Named-entity recognition (NER) (also known as entity identification, entity chunking and entity extraction) is a subtask of information extraction that seeks to locate and classify elements in text into pre-defined categories such as the names of persons, organizations, locations.
In this tutorial you will learn how to use estnltk's out of the box NER utilities and how to build your own ner-models from scratch.
The estnltk package comes with the pre-trained NER-models for Python 2.7/Python 3.4. The models distinguish 3 types of entities: person names, organizations and locations.
A quick example below demonstrates how to extract named entities from the raw text:
In [1]:
from estnltk import Text
from pprint import pprint
text = Text('''Eesti Vabariik on riik Põhja-Euroopas.
Eesti piirneb põhjas üle Soome lahe Soome Vabariigiga.
Riigikogu on Eesti Vabariigi parlament. Riigikogule kuulub Eestis seadusandlik võim.

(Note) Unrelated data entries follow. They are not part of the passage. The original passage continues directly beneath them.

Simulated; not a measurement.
{"formula": "In2SbAs", "space_group": "P-4m2", "property": "vacancy", "of": {"defect": "Sb vacancy", "charge": 0}, "method": {"name": "r²SCAN+rVV10 supercell, relaxed in a fixed cell", "program": "dft", "known_error": "In 25 pure metals the vacancy's energy was 0.3 eV from the measured one on average and up to 1.1 eV off; no alloy or metallic compound was checked, and of magnetic compounds only two oxides, whose O vacancies were 0.3 and 0.9 eV too high."}, "notes": ["It is in a supercell of 48 atoms that repeats every 11.8 Å.", "Its cell was run without spin, so no moment was looked for. The defect shifts the Fermi level of so small a cell, so the energy can lie 0.5 eV above a lone defect's.", "In the compound the chemical potential of Sb is at most its element's, and wherever it is lower, the vacancy costs less by as much.", "The values leave out spin–orbit coupling."], "caution": "The crystal's structure or ground state is in some doubt; see the notes after the results.", "structure": {"cell": {"a": 4.456, "c": 6.309}, "sites": [["In", "2g", 0, 0.5, 0.2669], ["Sb", "1a", 0, 0, 0], ["As", "1c", 0.5, 0.5, 0.5]], "relaxed_in": "r²SCAN+rVV10", "starting_structure": "an ordered model of a disordered alloy, made by putting other elements into a structure from the Materials Project or the Crystallography Open Database and relaxing it with the learned potential PET-OMat"}, "values": {"formation_energy_with_its_atom_put_in_its_element_eV": 2.22, "the_same_with_no_atom_moved_eV": 3.14, "element_as": "rhombohedral Sb (space group R-3m)", "change_of_net_moment_muB": null}, "ground_state": {"method": "r²SCAN+rVV10", "program": "dft", "energy_above_hull_meV_per_atom": 23, "magnetic_order": "none"}, "notes_on_the_results": {"notes": ["Relaxing moves the nearest atoms: 4 In by 0.45 Å inwards on average. The distances that shorten by 0.4 Å or more, to under 3.6 Å, are 2 In–In from 4.46 to 3.15 Å.", "A learned potential (PET-OMat) gave DFT its first guess, and found no other low minimum by pushing the atoms around this vacancy. From the undistorted crystal, DFT reached the same energy.", "The remaining notes are on the crystal's structure and ground state.", "Another structure of this formula, one from Alexandria in space group I-42d, lies 13 meV per atom below the crystal.", "The ground state's bands, in r²SCAN+rVV10, touch or overlap only slightly, and that functional can close a real gap."]}, "run_times": {"this_property": ["The learned potential PET-OMat, relaxations of a supercell with a vacancy (47 atoms, 1 defect position): 44 s on 16 vCPUs (AMD EPYC).", "r²SCAN+rVV10 relaxation in a fixed cell, 3 runs (12 k-points): from 53 s (47 atoms, 4 steps) to 76 s (47 atoms, 8 steps) on 16 vCPUs (AMD EPYC), summing to 3.1 min.", "r²SCAN+rVV10 single point, 3 runs: from 15 s (4 atoms, 1,344 k-points) to 4.8 min (47 atoms, 112 k-points) on 16 vCPUs (AMD EPYC), summing to 5.7 min.", "r²SCAN+rVV10 single point (4 atoms, 144 k-points): 9 s on 4 vCPUs (Intel Xeon 6975P-C).", "Together these used 2.6 vCPU-hours.", "Its runs, timed or not, include those on the perfect crystal, but not any shared ones behind its element's energy."]}}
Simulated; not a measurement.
{"formula": "Cs2SnSeS2", "space_group": "C2/m", "property": "Bader charges", "method": {"name": "r²SCAN+rVV10, with Bader's analysis of the density", "program": "our DFT code", "known_error": "In our tests on over 100 crystals, our DFT code's and VASP's mean charges of an element differed by 0.01 e in the median, and by about 0.3 e at most, in perchlorates, where our DFT code's match a calculation with all the electrons."}, "notes": ["Sites are numbered by element in the order of the structure's list, and are given only where an element's atoms differ by 0.05 e or more.", "A Bader charge is not an oxidation state: in a salt it's usually smaller, and in an alloy it also counts how the atoms share the space.", "Our own script averages the atoms' charges, and gives any maximum of the density on a bond between two like atoms of a non-metal or metalloid to those atoms.", "The values leave out spin–orbit coupling.", "The remaining notes are on the crystal's structure and ground state.", "The gap in r²SCAN+rVV10 is typically 20 to 30% too narrow, by our tests."], "structure": {"cell": {"a": 14.283, "b": 7.308, "c": 10.317, "beta": 125.07}, "sites": [["Cs", "4i", 0.0768, 0, 0.3593], ["Cs", "4i", 0.2932, 0, 0.1697], ["Sn", "4i", 0.38, 0, 0.8115], ["Se", "4i", 0.3914, 0, 0.582], ["S", "4g", 0, 0.2516, 0], ["S", "4i", 0.201, 0, 0.7705]], "relaxed_in": "r²SCAN+rVV10", "starting_structure": "a calculated one from the Open Quantum Materials Database"}, "values": {"mean_charges_e": {"Cs": 0.82, "Sn": 1.46, "Se": -0.97, "S": -1.06}, "charges_of_unlike_sites_e": {"S1": -1.02, "S2": -1.1}, "mean_basin_volumes_Å3": {"Cs": 40.0, "Sn": 19.8, "Se": 44.9, "S": 37.6}}, "ground_state": {"method": "r²SCAN+rVV10", "program": "our DFT code", "energy_above_hull_meV_per_atom": 0, "magnetic_order": "none"}, "notes_on_the_results": {"notes": ["The remaining notes are on the crystal's structure and ground state.", "The crystal's relaxation began in space group P-1 with 12 atoms in the primitive cell, and ended within 0.03 Å of the higher symmetry of space group C2/m."]}, "run_times": {"this_property": ["Our DFT code, r²SCAN+rVV10 single point with Bader charges (12 atoms, 100 k-points): 38 s on 16 vCPUs (Intel Xeon)."]}}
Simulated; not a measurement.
{"formula": "LaP2", "space_group": "Cc", "property": "band gap", "method": {"name": "HSE06, without phonons or spin–orbit coupling, but for the values that name the coupling", "program": "dft", "known_error": "In our tests on 150 semiconductors to which it gave 1 to 4 eV, HSE06 missed the measured gap by 0.3 eV on average, and was up to about 1 eV too narrow in ionic ones."}, "notes": ["Coordinates of k are in the reciprocal axes of the conventional cell."], "values": {"band_gap_eV": 1.02, "gap_type": "indirect", "valence_top_at": "Γ", "conduction_bottom_at": "zone-boundary point k = (0, 1, 0)", "least_direct_gap_eV": 1.31, "least_direct_gap_at": "zone-boundary point k = (0, 1, 0)", "band_gap_with_spin_orbit_eV": 1.02}, "structure": {"cell": {"a": 12.598, "b": 14.035, "c": 8.88, "beta": 134.65}, "sites": [["La", "4a", 0, 0.0376, 0], ["La", "4a", 0.1034, 0.4572, 0.9107], ["La", "4a", 0.1765, 0.2279, 0.7529], ["La", "4a", 0.3802, 0.1919, 0.5569], ["P", "4a", 0.0638, 0.1332, 0.3556], ["P", "4a", 0.2045, 0.3794, 0.3185], ["P", "4a", 0.2941, 0.129, 0.146], ["P", "4a", 0.3135, 0.0347, 0.9538], ["P", "4a", 0.3213, 0.3722, 0.6551], ["P", "4a", 0.3954, 0.3691, 0.1049], ["P", "4a", 0.4619, 0.2444, 0.3068], ["P", "4a", 0.4651, 0.1152, 0.9607]], "relaxed_in": "r²SCAN", "starting_structure": "a measured one from the Crystallography Open Database"}, "ground_state": {"method": "r²SCAN", "program": "dft", "energy_above_hull_meV_per_atom": 0, "band_gap_eV": 0.73, "magnetic_order": "none"}, "notes_on_the_results": {"notes": ["Spin–orbit coupling doesn't change the gap in r²SCAN on this structure, and so is taken not to change HSE06's."]}, "run_times": {"this_property": ["HSE06 single point with band energies (24 atoms, 3×3×3 k-mesh, bands at 1 k-point): 6.4 min on 32 vCPUs (Intel Xeon).", "r²SCAN+SOC single point with band energies (24 atoms, 3×3×3 k-mesh, with a search for the band edges): 11 min on 16 vCPUs (AMD EPYC).", "Together these used 6.4 vCPU-hours.", "Of these, the runs added for a study of the band edges with spin–orbit coupling used 3.0 vCPU-hours."]}}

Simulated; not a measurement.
{"formula": "Na3AcO3", "space_group": "Pm-3m", "property": "effective masses", "method": {"name": "r²SCAN without spin–orbit coupling or phonons, as the bare bands' conductivity masses, averaged over each edge's carriers at 300 K", "program": "The DFT code and BoltzTraP2 26.3.1", "known_error": "In our tests against HSE06 with spin–orbit coupling, r²SCAN's mean masses were 8% off for the electrons of 12 semiconductors and 13% off for the holes of nine, which were mostly too light."}, "notes": ["The distance to the next band is the least at one k-point, among the states within 0.1 eV of the edge.", "Spin–orbit coupling on its heavy atoms can change the masses markedly.", "Spin–orbit coupling splits a degenerate valence top, and in our tests on nine cubic crystals made the holes' density-of-states mass 1.8 times lighter.", "The remaining notes are on the crystal's structure and ground state.", "With spin–orbit coupling a gap in r²SCAN is usually too narrow, so it needn't be nearer the real one than the gap without."], "structure": {"cell": {"a": 4.994}, "sites": [["Na", "3c", 0, 0.5, 0.5], ["Ac", "1a", 0, 0, 0], ["O", "3d", 0.5, 0, 0]], "relaxed_in": "r²SCAN", "starting_structure": "a calculated one from the Alexandria database"}, "values": {"electron_mass_mₑ": 0.41, "electron_density_of_states_mass_mₑ": 0.39, "effective_density_of_conduction_states_at_300_K_per_cm3": 6.2e+18, "conduction_bottom_at": "Γ", "distance_to_the_next_conduction_band_eV": 4.46, "hole_mass_mₑ": 0.75, "hole_density_of_states_mass_mₑ": 15, "effective_density_of_valence_states_at_300_K_per_cm3": 1.5e+21, "valence_top_at": "Γ", "distance_to_the_next_valence_band_eV": 0.0}, "ground_state": {"method": "r²SCAN", "program": "dft", "energy_above_hull_meV_per_atom": 41, "magnetic_order": "none"}, "notes_on_the_results": {"notes": ["Three bands meet at the valence top, to within 5 meV.", "The remaining notes are on the crystal's structure and ground state.", "At its size, the gap in r²SCAN is typically 20 to 40% too narrow, by our tests, and can be under half the real one."]}, "run_times": {"this_property": ["r²SCAN single point with band energies, 5 runs (7 atoms, 256 k-points): from 6 s (bands at 1 k-point) to 14 s (bands at 243 k-points) on 4 vCPUs, summing to 48 s.", "r²SCAN single point with band energies, 2 runs (7 atoms, 256 k-points, bands at 320 k-points): 9 to 12 s each on 16 vCPUs (Intel Xeon).", "BoltzTraP2, band interpolation and Boltzmann transport (7 atoms, 4 bands, 614 irreducible k-points): 23 s on 4 vCPUs (AMD EPYC).", "Together these used 10 vCPU-minutes."]}}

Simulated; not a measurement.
{"formula": "Ho3Cu4Si4", "space_group": "Immm", "property": "electric field gradients and quadrupole couplings", "method": {"name": "r²SCAN", "program": "our DFT code", "known_error": "In our tests on 74 crystals, 83 quadrupole couplings of various elements lay typically 10% from the measured ones, and within 25% four times in five, though small ones can be far off."}, "notes": ["The gradients are for atoms at rest. Vzz is the tensor's principal value of largest size. A coupling is the size of eQVzz/h, for the isotope's tabulated quadrupole moment Q (Stone, IAEA, INDC(NDS)-0833, 2021). A site's number counts its element's sites in the structure's order.", "In our tests on five metals of lanthanides with 4f in the core, each relaxed in both codes, our DFT code's and VASP's gradients at atoms other than the lanthanide and Pt differed by up to a quarter, and small ones and their asymmetries by more.", "Any hyperfine field from the 4f moments of Ho is left out.", "The remaining notes are on the crystal's structure and ground state.", "Ho is calculated as trivalent, with its 4f electrons held in the core, so their moment and levels are left out. Its PAW file is pslibrary's, regenerated with an added f projector that was set by agreement with VASP."], "caution": "Some of these results are doubtful; see the notes after them.", "structure": {"cell": {"a": 4.101, "b": 6.492, "c": 13.573}, "sites": [["Ho", "2a", 0, 0, 0], ["Ho", "4j", 0.5, 0, 0.37], ["Cu", "8l", 0, 0.3095, 0.331], ["Si", "4h", 0, 0.185, 0.5], ["Si", "4i", 0, 0, 0.2161]], "relaxed_in": "r²SCAN", "starting_structure": "a calculated one from the Materials Project"}, "values": {"sites": {"Ho1": {"Vzz_1e21_V_per_m2": null}, "Ho2": {"Vzz_1e21_V_per_m2": null}, "Cu": {"Vzz_1e21_V_per_m2": -2.05, "asymmetry": 0.64, "Vzz_axis": "at 47° to its shortest bond (to Si)", "isotope": "63Cu", "quadrupole_coupling_size_MHz": 10.9, "highest_NQR_line_MHz": 5.82}, "Si1": {"Vzz_1e21_V_per_m2": 1.97, "asymmetry": 0.78}, "Si2": {"Vzz_1e21_V_per_m2": 2.9, "asymmetry": 0.7}}}, "ground_state": {"method": "r²SCAN", "program": "our DFT code", "energy_above_hull_meV_per_atom": 0, "magnetic_order_without_4f_moments": "none"}, "notes_on_the_results": {"notes": ["In 10²¹ V/m², Vzz comes out as +7.88 (asymmetry 0.61) at Ho1 and +7.06 (asymmetry 0.07) at Ho2. That isn't given as a value, since the 4f electrons are frozen as a round shell, which leaves out their own gradient.", "By Löwdin's projections, Cu's d orbitals hold 9.69 electrons, and dxy + dx²−y² − (dxz + dyz)/2 − dz² is +0.01, with z along the axis of Vzz. These counts move charge from anions to cations, so they compare only between sites with like neighbours, and to about 0.03 electron. A positive imbalance makes Vzz more positive, but uneven p orbitals, which aren't counted, often outweigh it.", "At Si1 and Si2, a coarser mesh of k-points may change the gradient by up to a quarter, or by 0.04 × 10²¹ V/m² where it is small."]}, "run_times": {"this_property": ["Our DFT code, r²SCAN single point with electric field gradients (11 atoms, 1,080 k-points): 13 s on 16 vCPUs (AMD EPYC).", "Our DFT code, r²SCAN single point with electric field gradients (11 atoms, 480 k-points): 27 s on 4 vCPUs (AMD EPYC).", "Our DFT code, r²SCAN single point (11 atoms, 480 k-points): 38 s on 4 vCPUs (AMD EPYC).", "Together these used 7.8 vCPU-minutes."]}}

2005. aastal sai peaministriks Andrus Ansip, kes püsis sellel kohal 2014. aastani.
2006. aastal valiti presidendiks Toomas Hendrik Ilves.
''')
# Extract named entities
pprint(text.named_entities)
When accessing the property named_entities of the Text instance, estnltk executes on the background the whole text processing pipeline, including tokenization, morphological analysis and named entity extraction.
The class Text additionally provides a number of useful methods to get more information on the extracted entities:
In [2]:
pprint(list(zip(text.named_entities, text.named_entity_labels, text.named_entity_spans)))

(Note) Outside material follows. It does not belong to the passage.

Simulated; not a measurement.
{"formula": "Fe4CuAl5", "space_group": "P4/mmm", "property": "magnetic ground state among collinear orders", "method": {"name": "r²SCAN", "program": "dft", "known_error": "On metals of V to Ni other than oxides and halides in our tests, it told rightly whether a magnet has a net moment or is an antiferromagnet in 82 of 96, made strong magnets' net moments 14% too large on average, and gave moments to 13 of 22 that have no magnetic order. Its competing phases and elements may have used any of our builds. Put on one zero, their energies agreed within 0.13 meV per atom in nine of ten, but about one magnetic run in fifty ended in another state."}, "notes": ["The moments are spins alone, and a site's is that within a sphere whose radius is about 0.4 of its atom's shortest bond.", "A label such as Fe1 counts that element's sites, in the structure's order.", "r²SCAN puts the magnetic metals Cr, Fe and Co too low in energy beside many of their compounds, so one that has been made can seem unstable, most of all where that element is among its competing phases.", "Plain r²SCAN's moments in the antiferromagnetic metals that we tested were about right where the measured ones are large, but 1 to 2 μB too high where those are about 2 μB or less. Plain r²SCAN also gives moments, small or large, to many metals that have no magnetic order."], "caution": "Some of these results are doubtful; see the notes after them.", "values": {"magnetic_order": "antiferromagnetic", "kind_of_order_is_decided_in_this_method": true, "net_moment_μB_per_formula_unit": 0.0, "site_moments_μB": {"Fe1": [1.67, -1.67], "Fe2": [2.12, -2.12]}, "list_of_orders": [{"order": "the ground state's order (spins opposed in none of the Fe2–Fe2 pairs at 2.60 Å, none of the Fe1–Fe2 pairs at 2.82 Å, all of the Fe1–Fe1 pairs at 2.96 Å and none at 5.57 Å)", "energy_meV_per_magnetic_atom": -79}, {"order": "spins opposed in none of the Fe2–Fe2 pairs at 2.60 Å, none of the Fe1–Fe2 pairs at 2.82 Å, all of the Fe1–Fe1 pairs at 2.96 Å and all at 5.57 Å", "energy_meV_per_magnetic_atom": -61}, {"order": "spins opposed in none of the Fe2–Fe2 pairs at 2.60 Å, all of the Fe1–Fe2 pairs at 2.82 Å, all of the Fe1–Fe1 pairs at 2.96 Å and all at 5.57 Å (0.9 to 2.0 μB on Fe)", "energy_meV_per_magnetic_atom": -53}, {"order": "parallel spins (2.0 μB on only half of the Fe)", "energy_meV_per_magnetic_atom": 0}, {"order": "spins opposed in all of the Fe2–Fe2 pairs at 2.60 Å, all of the Fe1–Fe2 pairs at 2.82 Å, half of the Fe1–Fe1 pairs at 2.96 Å and all at 5.57 Å (0.3 to 2.2 μB on Fe)", "energy_meV_per_magnetic_atom": 12.4}]}, "structure": {"cell": {"a": 2.973, "c": 14.007}, "sites": [["Fe", "2g", 0, 0, 0.2032], ["Fe", "2g", 0, 0, 0.4052], ["Cu", "1a", 0, 0, 0], ["Al", "1d", 0.5, 0.5, 0.5], ["Al", "2h", 0.5, 0.5, 0.1071], ["Al", "2h", 0.5, 0.5, 0.3007]], "relaxed_in": "r²SCAN", "starting_structure": "a calculated one from the Alexandria database"}, "ground_state": {"method": "r²SCAN", "program": "dft", "energy_above_hull_meV_per_atom": 40}, "notes_on_the_results": {"notes": ["By their coarse meshes of k-points, the list's energies can be several meV off.", "Another structure of this formula, one from Alexandria in space group P4/mmm too, with much the same sites but 4% larger in volume, lies 19 meV per atom below the crystal.", "Spins are parallel out to 2.83 Å, and opposed in all of the Fe1–Fe1 pairs at 2.97 Å and in all of the Fe2–Fe2 pairs at 2.97 Å. The spins form alternating (110) layers, 2.1 Å apart.", "This is the lowest state found from 32 collinear starts. The list's distances and energies, per Fe, are from rougher runs with fewer k-points, on the structure relaxed from parallel spins. With the two compared states relaxed and with the full k-points, this state lies 91 meV per Fe below parallel spins. The list leaves out further states, from −47 up."]}}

The default models use tags PER, ORG and LOC to denote person names, organizations and locations respectively. Entity tags are encoded using a BIO annotation scheme, where each entity label is prefixed with either B or I letter. B- denotes the beginning and I- inside of an entity. The prefixes are used to detect multiword entities, as shown in the example example above. All other words, which don't refer to entities of interest, are labelled with the O tag.

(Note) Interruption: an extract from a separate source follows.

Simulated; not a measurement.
{"formula": "ZnO", "space_group": "P6_3mc", "property": "the elastic constants, and the bulk, shear and Young's moduli", "method": {"name": "small strains, starting from the crystal as relaxed in BEEF-vdW", "program": "VASP 6.6.1", "run_in": "BEEF-vdW", "as_run": ["VASP strained the relaxed crystal, in BEEF-vdW."], "in_general": "The cell is strained slightly along each independent direction, its atoms are relaxed, and the elastic constants are read from the stresses, in the ground state's own method and magnetic order. The moduli are Hill's means for a dense polycrystal at 0 K. They say how a perfect crystal gives at first, and nothing of when it yields or breaks. Our DFT code, VASP or ABINIT gives the forces and stresses, and our own scripts fit the constants to them. Outside our DFT code they also relax the atoms, and they correct VASP's stress for its cutoff."}, "notes": ["VASP strained the relaxed crystal, in BEEF-vdW."], "values": {"bulk_modulus_in_GPa": 123, "shear_modulus_in_GPa": 43, "Young's_modulus_in_GPa": 115}, "structure": {"cell": {"a": 3.294, "c": 5.329}, "sites": [["Zn", "2b", "1/3", "2/3", 0], ["O", "2b", "1/3", "2/3", 0.3785]], "relaxed_in": "BEEF-vdW", "starting_structure": "a measured one from the Crystallography Open Database"}, "notes_on_the_results": {"notes": ["Elastic constants in GPa (atoms relaxed under strains of about 1%, x along a and y in the plane of a and b): C₁₁ = 185, C₁₂ = 100, C₁₃ = 86.0, C₃₃ = 197, C₄₄ = 37.9.", "A polycrystal, by Hill's mean: bulk modulus 123 GPa, shear modulus 42.8 GPa, Young's modulus 115 GPa, Poisson's ratio 0.34."]}, "run_times": {"this_calculation": ["The learned potential PET-OMat, finite-difference Hessian to precondition DFT's relaxation, 4 runs (4 atoms): 6 to 8 s each on 4 vCPUs (AMD EPYC), summing to 28 s.", "VASP, BEEF-vdW relaxation in a fixed cell for the elastic constants, 4 runs (4 atoms, 1,352 k-points): from 56 s to 2.9 min (both of those: 3 steps) on 16 vCPUs, summing to 7.5 min.", "Together these used 2.0 vCPU-hours."]}}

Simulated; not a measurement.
{"formula": "MnSn(BO3)2", "space_group": "R-3", "property": "magnetic ground state among collinear orders", "method": {"name": "r²SCAN+U (U = 1.7 eV on Mn)", "program": "dft", "known_error": "On oxides and halides with a U in our tests, it told rightly whether a magnet has a net moment or is an antiferromagnet in 158 of 184, missed measured ordered moments by 0.3 μB on average, and gave an order to 10 of 11 that really have none. Its competing phases and elements may have used one too. Put on one zero, their energies agreed within 0.13 meV per atom in nine of ten, but about one magnetic run in fifty ended in another state."}, "notes": ["The moments are spins alone, and a site's is that within a sphere whose radius is about 0.4 of its atom's shortest bond.", "The values with spin–orbit coupling rest on a further run, with no atom moved and the spins started along c. All the others leave it out.", "In our tests on oxides of divalent Mn or Ni, the gap in r²SCAN with a U was mostly too narrow, by up to 1.8 eV.", "The nearest spins form triangles, whose three spins can't all be opposed. So a non-collinear order, which this search leaves out, may be lower."], "caution": "Some of these results are doubtful; see the notes after them.", "structure": {"cell": {"a": 4.784, "c": 15.337}, "sites": [["Mn", "3a", 0, 0, 0], ["Sn", "3b", 0, 0, 0.5], ["B", "6c", 0, 0, 0.2449], ["O", "18f", 0.0132, 0.2941, 0.2459]], "relaxed_in": "r²SCAN+U (U = 1.7 eV on Mn)", "starting_structure": "a measured one from the Crystallography Open Database"}, "values": {"magnetic_order": "antiferromagnetic", "kind_of_order_is_decided_in_this_method": true, "net_moment_μB_per_formula_unit": 0.0, "site_moments_μB": {"Mn": [4.33, -4.33]}, "with_spin_orbit": {"sizes_of_spin_moments_μB": {"Mn": 4.33}}, "without_it_on_the_same_k_points": {"sizes_of_spin_moments_μB": {"Mn": 4.33}}, "list_of_orders": [{"order": "the ground state's order (spins opposed in 2/3 of the Mn–Mn pairs at 4.78 Å and 2/3 at 5.81 Å)", "energy_meV_per_magnetic_atom": -1.1}, {"order": "spins opposed in 2/3 of the Mn–Mn pairs at 4.78 Å and 1/3 at 5.81 Å", "energy_meV_per_magnetic_atom": -0.9}, {"order": "spins opposed in none of the Mn–Mn pairs at 4.78 Å and all at 5.81 Å", "energy_meV_per_magnetic_atom": -0.6}, {"order": "parallel spins", "energy_meV_per_magnetic_atom": 0}]}, "measured": ["Measured: saturation moment per atom 0.502 μB (powder, in a saturating field, 1.8 K, saturation magnetization in fields up to 14 T)."], "ground_state": {"method": "r²SCAN+U", "program": "dft", "energy_above_hull_meV_per_atom": 0}, "notes_on_the_results": {"notes": ["By their coarse meshes of k-points, the list's energies can be several meV off.", "Spins are opposed in 2/3 of the Mn–Mn pairs at 4.78 Å and in 2/3 at 5.81 Å. The spins form alternating (012) layers, 3.6 Å apart.", "This is the lowest state found from four collinear starts. The list's distances and energies, per Mn, are from rougher runs with fewer k-points, on the structure relaxed from parallel spins. With the full k-points, and relaxed only where that promised a gain, this state lies 1.1 meV per Mn below parallel spins. Relaxing this order promised next to no gain, so its structure is the one to which the parallel start relaxed."]}}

The raw labels are accessible via the property labels of the Text instance:
In [3]:
pprint(list(zip(text.word_texts, text.labels)))
Default models that come with estnltk are good enough for basic tasks. However, for some specific tasks, a custom NER model might be needed. To train your own model, you need to provide a training corpus and custom configuration settings. The following example demonstrates how to train a ner-model using the default training dataset and settings:
In [4]:
from estnltk import estner
from estnltk.corpus import read_json_corpus
from estnltk.ner import NerTrainer
# Read the default training corpus
corpus = read_json_corpus('../../../estnltk/corpora/estner.json')
# Read the default settings
ner_settings = estner.settings
# Directory to save the model
model_dir = 'output_model_directory'
# Train and save the model
trainer = NerTrainer(ner_settings)
trainer.train(corpus, model_dir)
The specified output directory will contain a resulting model file model.bin and a copy of a settings module used for training. Now we can load the model and tag some text using NerTagger:
In [5]:
from estnltk.ner import NerTagger
document = Text('Eesti koeraspordiliidu ( EKL ) presidendi Piret Laanetu intervjuu Eesti Päevalehele.')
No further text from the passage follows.